Sounds a bit as blasphemy now, but during the 90’s I was sick and tired of watching Dale Earnhardt win all the time. So, when Jeff Gordon came on the scene and finally gave the Intimidator some competition in the Winston Cup, now the NASCAR Sprint Cup Series – immediately, I became a fan. All these years later, after witnessing the end of Gordon’s storied career, I am having a little trouble accepting Chase Elliott taking over the reins of the No. 24 and trust me, even going as far as resenting him for it. Perhaps others can relate to these feelings of frustration and understand the dilemma.
True, the No. 24 is just a number — just business. Gordon wants Elliott in the car and fully understanding, any and all rational thinking in this matter makes sense. But, there are still obnoxious yet, honest thoughts fully present during every glimpse of the ‘new’ No. 24 on my television. This feeling has also overcome my seeing the No. 24 used in the XFINITY Series before Gordon’s retirement – so these unfair notions are not Elliott specific.
Honestly there’s nothing against Elliott, as he comes off as being a tremendous talent and individual. And, in my defense, my resentment does not go as far to throw insults or overly criticize Elliott. There’s full respect for him as a competitor and without doubt, he is a huge part of the sport’s future.
But, the more the season progresses — the more unfair my state of mind against Elliott becomes a reality . All the way to that of being satisfied, he crashed out at Las Vegas. Yes the lack of compromise and compassion are certainly a part of my age progressing. But happy a rookie wrecked is simply ridiculous.

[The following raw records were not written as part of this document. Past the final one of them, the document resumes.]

Simulation summary

Task: estimate the r²SCAN+D3(BJ)-ATM result for the (11$\bar{2}$0) surface of strontium stannate (R$\bar{3}$c) (5.8 Å thick film).
Answer: electron affinity 3.46 eV

Task: estimate the r²SCAN+D3(BJ)-ATM result for the (101) surface of copper zinc iodide Cu$_2$ZnI$_4$ (I$\bar{4}$2m) (21.3 Å thick film).
Answer: electron affinity 3.03 eV

Q: What does HSE06 give for the (100) surface of Cs$_2$GeI$_4$ (I4/mmm) (8.7 Å thick film)?
A: The electron affinity is 3.55 eV.

Task: estimate the r2SCAN result for a sheet of Sr2ZnO2I2.
Answer: electron affinity 3.31 eV

Q: What does HISS give for the (100) surface of Li$_2$MnTeO$_6$ (C2) (7.1 Å thick film)?
A: The electron affinity is 5.29 eV.

Q: What does HLE16 give for the (010) surface of gallium aluminum arsenide Ga$_2$AlAs$_3$ (Cc) (6.9 Å thick film)?
A: The electron affinity is 4.57 eV.

Task: estimate the HSE03+SOC result for the (001) surface of Sc$_2$GeTe$_4$ (P$\bar{1}$) (12.8 Å thick film).
Answer: electron affinity 4.53 eV

Q: What does LDA give for a 2D sheet of ordered W$_{0.5}$Mo$_{0.5}$S$_2$?
A: The electron affinity is 4.31 eV.

Q: What does r²SCAN+D3(BJ) give for the (001) surface of CsTeSe$_3$ (P2$_1$/c) (6.5 Å thick film)?
A: The electron affinity is 3.34 eV.

Task: estimate the r²SCAN+rVV10 result for the (0001) surface of magnesium nickel oxide MgNiO$_3$ (R$\bar{3}$) (13.5 Å thick film).
Answer: electron affinity 6.50 eV

Q: What does r2SCAN give for the (010) surface of GaAl$_2$AsSb$_2$ (Cm) (4.2 Å thick film)?
A: The electron affinity is 3.64 eV.

Q: What does HSEsol give for the (010) surface of yttrium chromium manganese oxide Y$_2$CrMnO$_6$ (P2$_1$/c) (8.5 Å thick film) (remark: not the ground state)?
A: The electron affinity is 3.28 eV.

Task: estimate the HISS result for the (100) surface of Ag$_2$GeS$_2$Te (Imm2) (4.1 Å thick film).
Answer: electron affinity 3.52 eV

Task: estimate the LDA result for a sheet of VOF3 (P21/c) (1 layer).
Answer: electron affinity 6.58 eV

Task: estimate the r²SCAN+D3(BJ) result for a 2D sheet of BiSbSe$_3$ (Pmn2$_1$) (2 monolayers).
Answer: electron affinity 4.37 eV

Task: estimate the LDA result for a 2D sheet of tungsten molybdenum sulfide WMo$_2$S$_6$ (Cm) (2 monolayers) (remark: doubtful).
Answer: electron affinity 4.63 eV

Although there’s respect and understanding of the policy to not retire numbers in NASCAR, it still made me feel a little flustered the first couple of times seeing the No. 3 in the truck series. But, the between years of not having the number run in NASCAR’s premier series, made it seem alright. Trust me — if Kevin Harvick came out with a No. 3 on that white Goodwrench car, me and most likely many others would have flipped.
Sure, in another 20 years of following NASCAR, there will be less association for me with matching numbers to drivers, and in time I’ll be trying to remember or understand why these thoughts ever crossed my mind. My best shot at making sense of all this is my loyalty as a fan. But more likely, I’m too set in my ways to accept this change.
Perhaps the sight of the No. 24 back in victory lane will bring full relief of this personal dilemma. Until then, I’ll stay stubbornly and selfishly silent and sub-consciously deal with the new driver of the No. 24.